JetBrains Sunsets Fleet, Shifts AI Focus Amidst Google's Antigravity Woes and Supermaven's Farewell
JetBrains has officially announced the discontinuation of its experimental code editor, Fleet, with downloads ceasing on December 22, 2025. Fleet was initially conceived as an attempt to explore a new generation of code editors, developed in parallel with the established IntelliJ platform. However, the company concluded that maintaining two distinct IDE families led to confusion and diluted development focus. Rebuilding IntelliJ’s extensive capabilities within Fleet did not yield sufficient unique value, nor did Fleet’s positioning as another general-purpose editor justify sustaining separate product lines. Moving forward, JetBrains plans to integrate advanced AI-driven workflows more deeply into its existing, specialized IDEs, having determined that another standalone AI-first editor would not adequately differentiate itself in a market already saturated with Visual Studio Code forks. This strategic pivot reinforces JetBrains’ long-standing focus on purpose-built development environments tailored for specific technology stacks.

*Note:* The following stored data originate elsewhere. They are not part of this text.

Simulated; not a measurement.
{"formula": "HfAgAuZn", "space_group": "F-43m", "property": "Bader charges", "method": {"name": "r²SCAN, with Bader's analysis of the density", "program": "our DFT code", "known_error": "In our tests on over 100 crystals, our DFT code's and VASP's mean charges of an element differed by 0.01 e in the median, and by about 0.3 e at most, in perchlorates, where our DFT code's match a calculation with all the electrons."}, "notes": ["A Bader charge is not an oxidation state: in a salt it's usually smaller, and in an alloy it also counts how the atoms share the space.", "Our own script averages the atoms' charges, and gives any maximum of the density on a bond between two like atoms of a non-metal or metalloid to those atoms.", "Electrons between the atoms, as in an electride, count as an atom's unless the density has a maximum there.", "The values leave out spin–orbit coupling."], "structure": {"cell": {"a": 6.508}, "sites": [["Hf", "4a", 0, 0, 0], ["Ag", "4b", 0.5, 0.5, 0.5], ["Au", "4c", 0.25, 0.25, 0.25], ["Zn", "4d", 0.75, 0.75, 0.75]], "relaxed_in": "r²SCAN", "starting_structure": "a calculated one from the Open Quantum Materials Database"}, "values": {"mean_charges_e": {"Hf": 1.67, "Ag": -0.27, "Au": -1.22, "Zn": -0.18}, "mean_basin_volumes_Å3": {"Hf": 14.1, "Ag": 17.5, "Au": 22.1, "Zn": 15.3}}, "ground_state": {"method": "r²SCAN", "program": "our DFT code", "energy_above_hull_meV_per_atom": 114, "magnetic_order": "none"}, "run_times": {"this_property": ["Our DFT code, r²SCAN single point with Bader charges (4 atoms, 15×15×15 k-mesh): 28 s on 4 vCPUs (Intel Xeon)."]}}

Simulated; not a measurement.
{"formula": "Ta2NbPt", "space_group": "P4_2/mmc", "property": "Bader charges", "method": {"name": "r²SCAN, with Bader's analysis of the density", "program": "our DFT code", "known_error": "In our tests on over 100 crystals, our DFT code's and VASP's mean charges of an element differed by 0.01 e in the median, and by about 0.3 e at most, in perchlorates, where our DFT code's match a calculation with all the electrons."}, "notes": ["A Bader charge is not an oxidation state: in a salt it's usually smaller, and in an alloy it also counts how the atoms share the space.", "Our own script averages the atoms' charges, and gives any maximum of the density on a bond between two like atoms of a non-metal or metalloid to those atoms.", "Electrons between the atoms, as in an electride, count as an atom's unless the density has a maximum there.", "The values leave out spin–orbit coupling."], "values": {"mean_charges_e": {"Ta": 0.7, "Nb": 0.75, "Pt": -2.14}, "mean_basin_volumes_Å3": {"Ta": 15.6, "Nb": 14.9, "Pt": 22.9}}, "structure": {"cell": {"a": 5.19, "c": 5.118}, "sites": [["Ta", "4j", 0.2484, 0, 0], ["Nb", "2f", 0.5, 0.5, 0.25], ["Pt", "2c", 0, 0.5, 0]], "relaxed_in": "r²SCAN", "starting_structure": "a calculated one from the Open Quantum Materials Database"}, "ground_state": {"method": "r²SCAN", "program": "our DFT code", "energy_above_hull_meV_per_atom": 0, "magnetic_order": "none"}, "run_times": {"this_property": ["Our DFT code, r²SCAN single point with Bader charges (8 atoms, 640 k-points): 23 s on 4 vCPUs (AMD EPYC)."]}}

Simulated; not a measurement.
{"formula": "Na3Tl3SnI8", "space_group": "R-3m", "property": "Mössbauer parameters", "of": {"nucleus": "119Sn"}, "method": {"name": "r²SCAN+rVV10", "program": "dft", "known_error": "In our tests its isomer shifts missed 27 measured ones by 0.12 mm/s on average, and its splittings were typically a quarter off, and too large for tin(II)."}, "notes": ["The parameters are for atoms at rest. Velocities are for the γ ray of 23.87 keV. The splitting has the sign of eQVzz, for the excited level's tabulated quadrupole moment Q of −132 mb (Stone, IAEA, INDC(NDS)-0833, 2021).", "The isomer shift is against CaSnO₃ or SnO₂, from the density at the nucleus by a straight line that is fitted to the measured shifts of 27 sites. How well it ranks similar crystals hasn't been tested.", "Spin–orbit coupling is left out, which can move the gradients at and beside Tl, Sn and I. In our tests it moved some heavy elements' by next to nothing, and Bi's in Bi₂Se₃ by over half.", "The remaining notes are on the crystal's structure and ground state.", "Without spin–orbit coupling, the gap in r²SCAN+rVV10 of a halide of Tl or Pb is typically about 10% too narrow.", "With spin–orbit coupling a gap in r²SCAN+rVV10 is usually too narrow, so it needn't be nearer the real one than the gap without."], "structure": {"cell": {"a": 9.217, "c": 23.994}, "sites": [["Na", "9d", 0.5, 0, 0.5], ["Tl", "9e", 0.5, 0, 0], ["Sn", "3b", 0, 0, 0.5], ["I", "6c", 0, 0, 0.2407], ["I", "18h", 0.1673, 0.8327, 0.5742]], "relaxed_in": "r²SCAN+rVV10", "starting_structure": "a calculated one from the Alexandria database"}, "values": {"sites": {"Sn": {"isomer_shift_mm_per_s": 4.07, "quadrupole_splitting_mm_per_s": -0.02, "Vzz_1e21_V_per_m2": 0.25, "asymmetry": 0, "Vzz_axis": "along c"}}}, "ground_state": {"method": "r²SCAN+rVV10", "program": "dft", "energy_above_hull_meV_per_atom": 26, "magnetic_order": "none"}, "notes_on_the_results": {"notes": ["By Löwdin's projections, Sn's valence shell holds 1.98 s and 1.64 p electrons, of which the p orbital along the axis of Vzz holds 0.54 electrons, and the two across it 0.55 each on average. These counts move charge from anions to cations, so they compare only between sites with like neighbours, and to about 0.03 electron. In our tests an imbalance of under 0.2 electron followed the gradient poorly. In a few test crystals an s electron was worth about +3.6 mm/s of shift, and a p electron −0.4."]}, "run_times": {"this_property": ["r²SCAN+rVV10 single point with electric field gradients (15 atoms, 4×4×4 k-mesh): 36 s on 4 vCPUs (Intel Xeon).", "r²SCAN+rVV10 single point (15 atoms, 4×4×4 k-mesh): 74 s on 4 vCPUs (Intel Xeon).", "Together these used 7.3 vCPU-minutes."]}}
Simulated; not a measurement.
{"series": "On the (111) face of a bixbyite oxide, BF₃ converts the oxide: a metal atom leaves with F ligands, and the rest of the reagent stays", "what_changes": "the compound", "about": "These values are gathered from the members' own records, and the series may have further members that aren't given here. A pair of members is compared in the methods that have both. The methods disagree on it if two put it in opposite orders, each by more than any stated margin, and it's otherwise too close to tell if one is within that margin. Signs are counted likewise. A percentage is null where the mean size is within the margin. Agreement between methods doesn't show that they're right.", "quantities": [{"quantity": "the energy of the conversion, in eV", "methods_and_checks": ["A model of a step in thermal atomic layer etching. Materials and reagents are varied systematically, so this pair needn't be a known or workable etch. Each value is the energy of its equation's right side less the left, so a large positive one is a very unfavourable step. What isn't in square brackets is a gas. Each gas is the one written molecule, though some would condense or form dimers, as those of Al and Ga do strongly. A conversion counts from the free reagent and the bare surface, so it includes the binding of all that stays. The merely adsorbed reagent may lie far lower, so a negative value doesn't show that the oxide is etched. Plane-wave PAW DFT, with no zero-point terms. Learned potentials proposed the structures, r²SCAN+rVV10 converged them, and any other method is a single point on those. RPBE has no dispersion term, so can put a state that dispersion binds, as it does a large adsorbed molecule, far too high. This sort of step hasn't been checked against measurements on surfaces. With two or more ligands on the atom, one search alone can miss a far lower form. On matching slabs of Hf and Zr compounds, its summed uptakes agreed within about 0.2 eV for one ligand, but with more they differed by 0.6 to 1.5 eV in 10 of 38 pairs. With a deeper search on both, 10 of 64 pairs still differed by 0.5 to 3.0 eV."], "members": [{"member": "In₂O₃", "note": "[surface] + BF₃ → [converted surface] + InF₃.", "r²SCAN+rVV10": 3.83, "HSE06-D3(BJ)": 3.81, "rev-vdW-DF2": 3.42, "RPBE": 3.01}, {"member": "Y₂O₃", "note": "[surface] + BF₃ → [converted surface] + YF₃. In the converted surface, 2 of the surface's own O have changed site. That state's energy includes this, on which the methods can differ much.", "r²SCAN+rVV10": 2.57, "HSE06-D3(BJ)": 2.72, "rev-vdW-DF2": 2.29, "RPBE": 1.76, "ωB97M-V": 2.66}], "agreement": {"margin": 0.03, "all methods but RPBE": {"on_each_member's_sign": {"agree": 2, "disagree": 0}, "on_each_pair's_order": {"agree": 1, "disagree": 0}}, "all methods": {"on_each_member's_sign": {"agree": 2, "disagree": 0}, "on_each_pair's_order": {"agree": 1, "disagree": 0}}, "HSE06-D3(BJ) against r²SCAN+rVV10": {"on_each_member's_sign": {"agree": 2, "disagree": 0}, "on_each_pair's_order": {"agree": 1, "disagree": 0}, "mean_difference": 0.065, "mean_absolute_difference_as_percent_of_the_mean_size": 2.7, "mean_absolute_difference_in_changes_between_members_as_percent_of_their_mean_size": 13.5}, "rev-vdW-DF2 against r²SCAN+rVV10": {"on_each_member's_sign": {"agree": 2, "disagree": 0}, "on_each_pair's_order": {"agree": 1, "disagree": 0}, "mean_difference": -0.345, "mean_absolute_difference_as_percent_of_the_mean_size": 10.8, "mean_absolute_difference_in_changes_between_members_as_percent_of_their_mean_size": 10.3}, "RPBE against r²SCAN+rVV10": {"on_each_member's_sign": {"agree": 2, "disagree": 0}, "on_each_pair's_order": {"agree": 1, "disagree": 0}, "mean_difference": -0.815, "mean_absolute_difference_as_percent_of_the_mean_size": 25.5, "mean_absolute_difference_in_changes_between_members_as_percent_of_their_mean_size": 0.8}}}]}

In related news within the code editor ecosystem, Google’s Antigravity, a multi-forked editor, has drawn significant user criticism for performance issues, particularly on macOS, with some users labeling it “Google’s worst product ever.” Reports include severe lag and performance degradation attributed to the editor not utilizing GPU rendering by default on Apple hardware. Command-line workarounds forcing GPU acceleration have emerged as a community-driven solution to mitigate these problems. Adding to the dynamic landscape, Supermaven, known for its rapid and intelligent autocompletion technology, closed on November 2025. Its core technology was previously acquired by Cursor, an editor that has successfully integrated Supermaven’s engine to enhance its AI-powered code completion and offer a distinct, agentic development experience.